Getting an evaluation complete is of approximately zero importance to me.
I do want the system to be secure, but if the evaluators are ignorant of
basic security principles, then I don't much care what they may think.
Like I said, technical merit is a lot more important to me than pleasing
those who can't think clearly about security. Frankly, I don't give a
fig what such evaluators think.
If you think there is a good technical argument against this patch, then
I encourage you to state that argument for yourself, without reference
to what evaluators may or may not think. Appeals to authority do not
persuade me -- especially when the so-called "authority" doesn't appear
to know how to think clearly about security.
>And, they
>do have a point, which is why does it make
>sense to use the same privilege mechanism
>for you security policy as you do for your
>resource management policy.
I didn't think this patch had much of anything to do with resource
management. I thought this patch was about POSIX-like capabilities.

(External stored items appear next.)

Simulation summary

1. NbPt8 in I4/mmm: OFR2 volume 15.2 Å³ per atom
2. BeAg2GeTe4 in #40: PBEsol volume 28.1 Å³ per atom
3. HfZr4Zn5 in #123, -0.8% uniaxial deformation along [100]: PBEsol volume 17.7 Å³ per atom
4. V6MnCo in #65, pressure: 5 GPa: PBEsol volume 11.8 Å³ per atom
5. Sn3Ge7Si2 in #8: r2SCAN volume 25.1 Å³ per atom
6. C2F6Se in #11, pressure: 1.5 GPa: PET-OMat-S+D3(BJ) (machine-learned potential) volume 13.7 Å³ per atom
7. TiNi6Al in #25: PET-OMat-S (machine-learned potential) volume 11.5 Å³ per atom
8. In4BAs3Sb2 in Cm, +2% biaxial strain in the (001) plane: SG4 volume 27.4 Å³ per atom
9. C2H8AtN in #12: rVV10 volume 11.6 Å³ per atom
10. Cd6S2SeTe3 in #156: Stillinger-Weber (force field) volume 29.7 Å³ per atom
11. NiBiO4 in #109: r2SCAN volume 11.7 Å³ per atom
12. Y4Ir7Pb6 in #229, -0.5% uniaxial deformation along [001]: PET-MAD-S 1.6 (machine-learned potential) volume 20.5 Å³ per atom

DFT results

A neutral O interstitial defect in elemental selenium (Se) (space group No. 152) (under -0.8% of biaxial strain in the (0001) plane, 27-atom cell, from the pure elements) was studied in PBE+D3(BJ) (remark: doubtful: it includes the strain energy of another functional's geometry), where its formation enthalpy equals 0.0 eV. Neutral Si on the Sn site in SnSi2C3 (space group No. 156) (54-atom cell, from the pure elements) was studied in DFT (PBEsol), where its formation enthalpy equals -2.7 eV. Within DFT (PBE), neutral Hf on the Ti site in HfTiS4 (space group No. 7) (24-atom cell, from the pure elements) is found to have a formation enthalpy of -0.9 eV. A neutral N-site vacancy (next to 2 Al, 2 In and 2 Sc) in Sc2InAl3N6 (space group No. 8) (36-atom cell, from the pure elements) was studied in DFT (r2SCAN), where its formation enthalpy equals 3.4 eV.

Resource management isn't relevant here. Can we talk about this patch,
instead of talking about why some other system of yours got hassled by
the evaluators?
>No, they were very clear that they felt that
>use of the privelege ought to be an indication
>that policy was being violated, and they were
>correct.
That's silly. There's no justification for that view. What does
"use of privilege" mean? *Every* process has some privilege or other.
I think what you mean is that "any process which has privilege above some
baseline should be an indication that policy was violated". But their
mistake was in getting confused over what the right baseline is, for the
purposes of that heuristic.
If the evaluators thought that a system where every application you
run automatically receives privilege to, e.g., delete all your files is
better than a system where only some applications receive privilege to
delete all your files -- then maybe they need to learn a little more
about the principle of least privilege.